WORK TASK:
Among the records, find the lines that hold the string "charge" and return them.

[Stored data]
-- Opening Marker --

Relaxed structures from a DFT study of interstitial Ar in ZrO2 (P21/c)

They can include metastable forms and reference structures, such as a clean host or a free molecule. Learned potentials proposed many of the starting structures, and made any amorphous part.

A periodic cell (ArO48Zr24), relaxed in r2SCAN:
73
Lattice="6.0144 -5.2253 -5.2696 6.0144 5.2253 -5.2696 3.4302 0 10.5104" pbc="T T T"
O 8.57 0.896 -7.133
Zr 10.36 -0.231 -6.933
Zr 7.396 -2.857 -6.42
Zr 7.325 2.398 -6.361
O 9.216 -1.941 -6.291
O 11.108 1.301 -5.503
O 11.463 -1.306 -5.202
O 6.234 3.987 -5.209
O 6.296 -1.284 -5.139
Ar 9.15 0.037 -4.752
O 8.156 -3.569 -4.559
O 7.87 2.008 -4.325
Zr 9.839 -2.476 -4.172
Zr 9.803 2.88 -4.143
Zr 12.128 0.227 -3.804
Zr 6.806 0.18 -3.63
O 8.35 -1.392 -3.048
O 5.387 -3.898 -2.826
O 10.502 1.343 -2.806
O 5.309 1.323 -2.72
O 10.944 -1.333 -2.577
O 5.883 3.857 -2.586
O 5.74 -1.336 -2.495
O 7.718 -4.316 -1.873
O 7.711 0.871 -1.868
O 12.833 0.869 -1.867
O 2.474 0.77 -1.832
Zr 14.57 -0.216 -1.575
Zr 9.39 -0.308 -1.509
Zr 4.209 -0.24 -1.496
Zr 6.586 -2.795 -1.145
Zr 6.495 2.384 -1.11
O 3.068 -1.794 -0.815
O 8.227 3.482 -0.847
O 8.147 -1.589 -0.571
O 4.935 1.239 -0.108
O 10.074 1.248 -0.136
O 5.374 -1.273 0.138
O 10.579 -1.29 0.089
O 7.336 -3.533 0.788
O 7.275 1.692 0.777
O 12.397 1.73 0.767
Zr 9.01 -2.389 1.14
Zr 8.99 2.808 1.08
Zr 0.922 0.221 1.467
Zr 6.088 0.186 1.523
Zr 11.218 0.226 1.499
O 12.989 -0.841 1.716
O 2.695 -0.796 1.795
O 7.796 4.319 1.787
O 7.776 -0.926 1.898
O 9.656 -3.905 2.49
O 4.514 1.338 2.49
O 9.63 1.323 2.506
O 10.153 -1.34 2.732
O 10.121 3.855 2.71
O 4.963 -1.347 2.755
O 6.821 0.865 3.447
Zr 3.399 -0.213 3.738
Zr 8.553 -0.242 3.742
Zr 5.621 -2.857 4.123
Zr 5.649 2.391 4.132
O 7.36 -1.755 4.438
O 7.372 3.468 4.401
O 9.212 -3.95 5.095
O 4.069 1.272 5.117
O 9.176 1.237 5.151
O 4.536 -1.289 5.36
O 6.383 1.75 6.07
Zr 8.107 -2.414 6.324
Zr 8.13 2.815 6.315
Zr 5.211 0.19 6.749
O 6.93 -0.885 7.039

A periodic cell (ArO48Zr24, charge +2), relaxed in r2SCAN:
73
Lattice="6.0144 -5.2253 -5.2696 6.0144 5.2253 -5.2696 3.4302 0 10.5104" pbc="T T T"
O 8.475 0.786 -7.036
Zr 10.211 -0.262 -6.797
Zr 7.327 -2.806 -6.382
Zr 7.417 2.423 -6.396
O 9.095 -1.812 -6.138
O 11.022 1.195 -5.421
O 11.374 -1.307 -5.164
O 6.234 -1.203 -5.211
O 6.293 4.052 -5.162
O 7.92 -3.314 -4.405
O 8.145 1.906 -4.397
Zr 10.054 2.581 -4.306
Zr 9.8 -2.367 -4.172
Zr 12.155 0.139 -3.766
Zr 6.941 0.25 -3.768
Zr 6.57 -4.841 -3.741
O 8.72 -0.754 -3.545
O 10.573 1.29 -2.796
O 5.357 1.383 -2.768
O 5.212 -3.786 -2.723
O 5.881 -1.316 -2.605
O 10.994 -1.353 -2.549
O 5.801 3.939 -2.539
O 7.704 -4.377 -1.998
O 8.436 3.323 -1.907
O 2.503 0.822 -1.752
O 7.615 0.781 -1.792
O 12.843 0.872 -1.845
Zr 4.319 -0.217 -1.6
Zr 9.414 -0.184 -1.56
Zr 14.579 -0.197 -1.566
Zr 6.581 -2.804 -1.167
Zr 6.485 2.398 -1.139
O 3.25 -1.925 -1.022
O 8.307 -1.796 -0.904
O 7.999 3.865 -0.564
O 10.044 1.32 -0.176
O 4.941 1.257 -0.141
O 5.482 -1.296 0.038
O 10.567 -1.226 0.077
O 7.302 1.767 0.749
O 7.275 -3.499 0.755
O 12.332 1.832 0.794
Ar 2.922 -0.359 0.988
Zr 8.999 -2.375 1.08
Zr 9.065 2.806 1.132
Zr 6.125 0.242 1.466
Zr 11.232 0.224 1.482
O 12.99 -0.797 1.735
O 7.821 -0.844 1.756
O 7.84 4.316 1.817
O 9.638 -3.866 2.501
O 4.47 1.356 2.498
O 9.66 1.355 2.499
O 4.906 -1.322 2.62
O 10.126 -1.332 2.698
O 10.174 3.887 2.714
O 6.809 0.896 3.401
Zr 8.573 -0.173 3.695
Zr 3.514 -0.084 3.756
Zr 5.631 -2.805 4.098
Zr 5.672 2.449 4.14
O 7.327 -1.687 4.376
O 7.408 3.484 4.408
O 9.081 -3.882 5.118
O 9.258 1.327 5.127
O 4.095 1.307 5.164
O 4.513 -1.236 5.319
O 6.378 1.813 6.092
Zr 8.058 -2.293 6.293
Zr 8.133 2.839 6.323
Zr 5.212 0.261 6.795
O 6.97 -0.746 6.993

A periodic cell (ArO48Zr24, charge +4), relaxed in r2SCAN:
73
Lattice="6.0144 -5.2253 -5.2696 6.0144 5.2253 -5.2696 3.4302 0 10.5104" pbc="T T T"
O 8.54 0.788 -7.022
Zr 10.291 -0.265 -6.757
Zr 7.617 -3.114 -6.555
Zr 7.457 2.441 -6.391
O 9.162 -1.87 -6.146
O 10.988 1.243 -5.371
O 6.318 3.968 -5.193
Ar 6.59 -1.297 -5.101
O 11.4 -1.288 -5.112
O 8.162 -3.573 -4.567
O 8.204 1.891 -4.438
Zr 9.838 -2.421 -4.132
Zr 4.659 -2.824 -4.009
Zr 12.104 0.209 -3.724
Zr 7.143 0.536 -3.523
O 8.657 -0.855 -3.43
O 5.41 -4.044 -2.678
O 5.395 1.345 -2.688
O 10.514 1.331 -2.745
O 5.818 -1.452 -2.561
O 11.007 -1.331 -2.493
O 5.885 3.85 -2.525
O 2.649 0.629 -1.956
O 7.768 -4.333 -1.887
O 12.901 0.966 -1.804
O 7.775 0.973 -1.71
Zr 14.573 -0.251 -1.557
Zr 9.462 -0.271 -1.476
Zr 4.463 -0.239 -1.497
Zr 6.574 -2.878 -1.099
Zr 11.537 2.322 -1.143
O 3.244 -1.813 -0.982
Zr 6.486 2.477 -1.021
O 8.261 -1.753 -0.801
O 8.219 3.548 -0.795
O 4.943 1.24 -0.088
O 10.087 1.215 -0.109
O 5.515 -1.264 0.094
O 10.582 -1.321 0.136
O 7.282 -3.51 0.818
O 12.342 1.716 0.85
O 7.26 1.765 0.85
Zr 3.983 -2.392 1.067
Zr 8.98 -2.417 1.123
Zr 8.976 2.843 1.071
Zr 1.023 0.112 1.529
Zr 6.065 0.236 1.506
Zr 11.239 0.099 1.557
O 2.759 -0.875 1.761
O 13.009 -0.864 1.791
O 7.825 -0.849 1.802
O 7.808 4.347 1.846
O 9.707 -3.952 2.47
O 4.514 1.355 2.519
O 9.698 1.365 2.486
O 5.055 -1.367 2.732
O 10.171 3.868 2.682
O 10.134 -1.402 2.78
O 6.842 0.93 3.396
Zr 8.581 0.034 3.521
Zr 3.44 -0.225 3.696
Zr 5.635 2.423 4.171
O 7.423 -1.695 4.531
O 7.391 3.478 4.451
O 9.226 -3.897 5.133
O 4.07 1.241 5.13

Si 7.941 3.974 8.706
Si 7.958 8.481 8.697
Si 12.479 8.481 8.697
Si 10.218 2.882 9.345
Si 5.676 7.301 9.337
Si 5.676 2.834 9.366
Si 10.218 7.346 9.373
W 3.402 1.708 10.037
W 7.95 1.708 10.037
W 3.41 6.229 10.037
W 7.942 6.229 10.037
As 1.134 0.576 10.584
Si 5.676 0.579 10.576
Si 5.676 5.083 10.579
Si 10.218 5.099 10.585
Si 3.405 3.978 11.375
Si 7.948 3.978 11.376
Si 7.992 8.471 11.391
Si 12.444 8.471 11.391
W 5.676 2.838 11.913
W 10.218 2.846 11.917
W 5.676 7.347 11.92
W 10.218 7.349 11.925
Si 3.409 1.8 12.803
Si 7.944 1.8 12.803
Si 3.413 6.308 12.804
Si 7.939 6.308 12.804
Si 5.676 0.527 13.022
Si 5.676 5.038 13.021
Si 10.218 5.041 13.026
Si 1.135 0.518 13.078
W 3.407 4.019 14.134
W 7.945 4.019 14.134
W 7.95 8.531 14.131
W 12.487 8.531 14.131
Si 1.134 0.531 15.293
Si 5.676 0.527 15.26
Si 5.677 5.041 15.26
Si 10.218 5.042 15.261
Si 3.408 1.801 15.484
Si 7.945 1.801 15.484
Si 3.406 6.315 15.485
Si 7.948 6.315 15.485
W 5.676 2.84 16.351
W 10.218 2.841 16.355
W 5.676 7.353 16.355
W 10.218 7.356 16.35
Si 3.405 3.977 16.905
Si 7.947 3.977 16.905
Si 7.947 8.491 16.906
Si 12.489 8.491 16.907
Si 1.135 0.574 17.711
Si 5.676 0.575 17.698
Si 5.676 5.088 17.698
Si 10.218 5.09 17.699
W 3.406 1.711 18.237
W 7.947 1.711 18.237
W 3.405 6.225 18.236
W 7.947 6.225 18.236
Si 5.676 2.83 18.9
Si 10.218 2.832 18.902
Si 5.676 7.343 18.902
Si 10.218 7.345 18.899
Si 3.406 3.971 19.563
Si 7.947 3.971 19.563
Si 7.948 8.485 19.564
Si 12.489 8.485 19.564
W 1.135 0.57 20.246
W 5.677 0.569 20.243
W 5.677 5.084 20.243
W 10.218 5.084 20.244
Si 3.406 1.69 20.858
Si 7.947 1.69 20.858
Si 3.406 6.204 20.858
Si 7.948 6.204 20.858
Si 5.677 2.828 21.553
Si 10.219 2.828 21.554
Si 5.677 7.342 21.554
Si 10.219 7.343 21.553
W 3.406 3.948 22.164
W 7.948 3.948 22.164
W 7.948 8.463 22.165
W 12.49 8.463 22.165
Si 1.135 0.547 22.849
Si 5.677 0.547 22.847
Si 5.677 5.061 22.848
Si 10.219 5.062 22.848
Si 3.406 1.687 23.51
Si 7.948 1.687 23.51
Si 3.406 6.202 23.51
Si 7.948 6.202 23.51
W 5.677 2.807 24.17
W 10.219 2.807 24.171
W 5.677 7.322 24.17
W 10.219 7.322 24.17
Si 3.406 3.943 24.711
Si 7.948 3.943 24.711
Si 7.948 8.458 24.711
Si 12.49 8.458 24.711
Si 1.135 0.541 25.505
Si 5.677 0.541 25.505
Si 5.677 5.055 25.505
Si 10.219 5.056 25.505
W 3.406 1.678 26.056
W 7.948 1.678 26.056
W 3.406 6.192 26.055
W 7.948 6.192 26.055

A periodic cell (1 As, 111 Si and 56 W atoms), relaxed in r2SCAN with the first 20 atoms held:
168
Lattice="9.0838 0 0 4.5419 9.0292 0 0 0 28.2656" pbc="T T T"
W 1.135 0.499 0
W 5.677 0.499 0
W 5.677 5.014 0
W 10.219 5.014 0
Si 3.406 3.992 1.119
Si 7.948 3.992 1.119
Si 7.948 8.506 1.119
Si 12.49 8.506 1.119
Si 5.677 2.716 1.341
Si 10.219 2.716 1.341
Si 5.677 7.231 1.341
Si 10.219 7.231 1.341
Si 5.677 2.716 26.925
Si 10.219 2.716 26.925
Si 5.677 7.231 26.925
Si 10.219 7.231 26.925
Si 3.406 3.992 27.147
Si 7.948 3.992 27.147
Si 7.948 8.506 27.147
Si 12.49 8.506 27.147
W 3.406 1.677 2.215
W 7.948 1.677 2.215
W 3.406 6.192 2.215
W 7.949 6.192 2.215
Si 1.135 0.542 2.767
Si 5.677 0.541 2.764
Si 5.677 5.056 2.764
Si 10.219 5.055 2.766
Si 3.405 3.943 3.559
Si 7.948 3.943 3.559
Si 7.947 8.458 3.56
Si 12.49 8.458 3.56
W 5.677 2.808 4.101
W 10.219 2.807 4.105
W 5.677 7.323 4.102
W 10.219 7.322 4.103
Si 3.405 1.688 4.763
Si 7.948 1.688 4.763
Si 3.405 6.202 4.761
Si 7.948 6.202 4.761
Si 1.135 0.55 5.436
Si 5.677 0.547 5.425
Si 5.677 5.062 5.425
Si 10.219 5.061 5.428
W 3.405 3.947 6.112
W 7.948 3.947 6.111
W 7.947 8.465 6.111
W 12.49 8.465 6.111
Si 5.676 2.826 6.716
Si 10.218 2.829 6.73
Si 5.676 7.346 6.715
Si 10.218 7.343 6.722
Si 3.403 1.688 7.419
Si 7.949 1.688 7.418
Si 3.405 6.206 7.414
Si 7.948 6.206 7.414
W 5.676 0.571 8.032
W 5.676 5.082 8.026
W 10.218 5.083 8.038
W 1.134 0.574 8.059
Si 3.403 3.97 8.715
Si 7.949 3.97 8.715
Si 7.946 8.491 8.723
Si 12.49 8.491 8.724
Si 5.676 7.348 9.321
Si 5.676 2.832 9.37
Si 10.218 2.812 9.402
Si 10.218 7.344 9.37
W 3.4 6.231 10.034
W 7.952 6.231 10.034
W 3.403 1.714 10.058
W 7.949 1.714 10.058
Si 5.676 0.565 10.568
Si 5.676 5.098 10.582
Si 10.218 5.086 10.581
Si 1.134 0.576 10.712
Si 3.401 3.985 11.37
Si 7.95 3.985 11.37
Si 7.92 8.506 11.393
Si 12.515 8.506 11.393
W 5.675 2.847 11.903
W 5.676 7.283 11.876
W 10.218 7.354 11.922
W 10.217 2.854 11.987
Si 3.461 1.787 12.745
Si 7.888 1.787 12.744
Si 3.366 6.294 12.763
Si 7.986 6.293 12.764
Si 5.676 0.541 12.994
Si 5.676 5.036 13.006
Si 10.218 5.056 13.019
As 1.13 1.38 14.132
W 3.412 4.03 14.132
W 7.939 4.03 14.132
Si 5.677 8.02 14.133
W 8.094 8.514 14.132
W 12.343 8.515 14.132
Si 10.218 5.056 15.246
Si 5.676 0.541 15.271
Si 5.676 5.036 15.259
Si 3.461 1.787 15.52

-- Closing Marker --

WRITTEN ANSWER:
A periodic cell (ArO48Zr24, charge +2), relaxed in r2SCAN:
A periodic cell (ArO48Zr24, charge +4), relaxed in r2SCAN:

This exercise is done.